The MoIT’s statistics showed that agro-forestry-fisheries earned US$3.2 billion in February, or 9.9% rise year-on-year, accounting for 11.4% of the total.
Several commodities raked in less export revenues, including rice (21.4%), pepper (26.9%), cassava and its products (15.8%).
Mineral and materials group saw a 49.2% surge to nearly US$0.7 billion, equivalent to 1.9% of the total. Meanwhile, processing industry group earned US$22 billion, up 1.5% year on year and making up 80.6% of the total. Only a few commodities suffered steep export prices such as pepper (21.1%) and ore and other minerals (48.4%).
Notably, the US remained Vietnam’s largest importer with a two-month growth of 18.9%, or 21.8% of the country’s total shipment. It was followed by Asia, European Union, China and the Republic of Korea.

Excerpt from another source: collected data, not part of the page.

HSE06@PBE predicts that K₂SnCl₆ in P2₁/c, No. 14 (+0.8% biaxial strain in the (010) plane) has a calculated band gap of 4.24 eV.
TASK gives stannite-type Ag₂ZnSnS₄ (+1.5% biaxial strain in the (110) plane) a calculated band gap of 1.11 eV.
First-principles data

DFT-r2SCAN run on Zr3InS (Cmcm) finished: R at λ = 450 nm = 48 %, R at λ = 550 nm = 50 %, R at λ = 633 nm = 52 %, R at λ = 650 nm = 52 %
DFT-r2SCAN run on Zr3TiPd2 (P4mm) finished: computed band gap = 0.00 eV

{"formula": "Mg8Sb15Sn8Te", "sg": "C2", "xc": "HSEsol", "volume [Å³/atom]": 33.9}
{"formula": "GeInO3", "sg": "P-31m", "xc": "derived from HSE06, and from the study of doping limits (r2SCAN, against HSE06's band edges)", "width of the Fermi-level window between the doping limits [eV]": 2.11}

According to experts from the MoIT’s Export-Import Department, the decrease in export volumes of agro-forestry-fisheries, minerals and materials shows that domestic exporters are facing increasingly intense competition from their Cambodian, Philippine, Bangladeshi and Pakistani rivals, pointing to the need to outline a long-term scheme to stabilise export capability.

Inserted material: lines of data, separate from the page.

DFT results

r2SCAN+U gives the (0 0 1) face of brannerite-type manganese(II) metavanadate (top layer O, then V, from the bulk band edges) an electron affinity of 4.48 eV.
Simulation summary

1. hexagonal Pr4Ru3Rh12Hg9B8 (space group P-62m): r²SCAN Wulff-averaged surface energy 0.76 J/m^2, area fraction of the dominant facet family in the Wulff shape 59 %, flatness of the equilibrium crystal shape 2.92, particle elongation (Gibbs–Wulff construction) 1, sphericity of the Wulff shape 0.75, formation energy of a 5 nm nanoparticle -0.351 eV/atom
2. trigonal CuTe (copper(II) telluride) (space group P-3m1): r²SCAN enthalpy of formation -0.06 eV/atom; vs experiment: CuTe (Pmmn): formation enthalpy = -23.5 kJ/mol (give or take 0.016, at 298 K, from the electromotive force of cells)
3. chalcopyrite cadmium silicon arsenide: r²SCAN with spin-orbit coupling spin-orbit split-off energy ΔSO (r2SCAN) 0.294 eV, r2SCAN spin splitting at the valence band maximum 10 meV, r²SCAN linear spin-splitting constant α_VBM 0.34 eV Å, Rashba-like share of the spin pattern at the top of the valence band (r2SCAN meta-GGA) 0.00 %, fraction of the valence-band-edge spin texture along a single axis (r2SCAN) 50 %
4. orthorhombic BaLuCuS3 (space group Cmcm): an optimally tuned hybrid with spin-orbit coupling theoretical Eg 2.59 eV
5. Sc31As10S30 (space group P-1): r²SCAN+rVV10 atomic volume 20.7 Å^3/atom
6. CaP2O6N2H6 (space group P-3): r²SCAN+rVV10 modulus of rigidity 31 GPa, modulus of elasticity in tension 78 GPa
7. L12 Fe3Pt: r²SCAN mass per unit volume 11.45 g/cm3, energy relative to competing phases 53 meV atom⁻¹, cohesive energy per atom 5.07 eV/atom, DOS at EF 0.93 per eV per atom
8. triclinic SrBi6O4(PO4)4 (space group P-1): HSE06 theoretical minimum vertical gap between the valence and conduction bands 5.01 eV, theoretical Eg^SOC 4.39 eV
9. Ba2PdGe (space group P21/m), (101) surface: PBEsol electron work function 2.38 eV
10. cubic YHfIr2 (space group Fm-3m), (111)-oriented surface: r²SCAN electron work function 2.85 eV
11. trigonal Ti3NbIn2N2 (space group P3m1): r²SCAN mass per unit volume 7.04 g/cm3, energy relative to competing phases 36 meV atom⁻¹, cohesive energy per atom 5.45 eV/atom, DOS at EF 0.54 per eV per atom
12. triclinic Cu2InAlSeS3 (space group P1): r²SCAN theoretical minimum vertical gap between the valence and conduction bands 1.03 eV
13. tetragonal GaZr2TaO8 (space group I-4): r²SCAN enthalpy of formation -3.19 eV/atom
14. ZnSiN2 (space group P3m1): a calculation of effective masses (r²SCAN on HSE06's structure, without spin-orbit coupling) VB1–VB2 splitting at the VBM 0.29 eV
15. NiSn2 (space group Fm-3m): r²SCAN magnetic moment per atom 0.00 μ_B/atom
16. Zr8Ru2N5 (space group P-3m1), (0001) surface: r²SCAN E_surf 1.81 J/m^2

During the two months, the import of iron & steel wastages and nine-seater automobiles from ASEAN and India rose significantly due to a reduction of tariff imposed on ASEAN automobiles with fewer than nine seats from 40% to 30% as committed in the ASEAN Trade in Goods Agreement, and steep discount of made-in-India car prices to compete with those from Thailand and Indonesia.
The MoIT is embarking on a sustainable export development scheme, in which, specific measures are outlined to restructure the market, renew growth and improve competitiveness of export products.
It will also accelerate trade promotion of goods of high competitiveness, expand export markets for key items and develop production to meet domestic and overseas demand, towards a more balanced trade.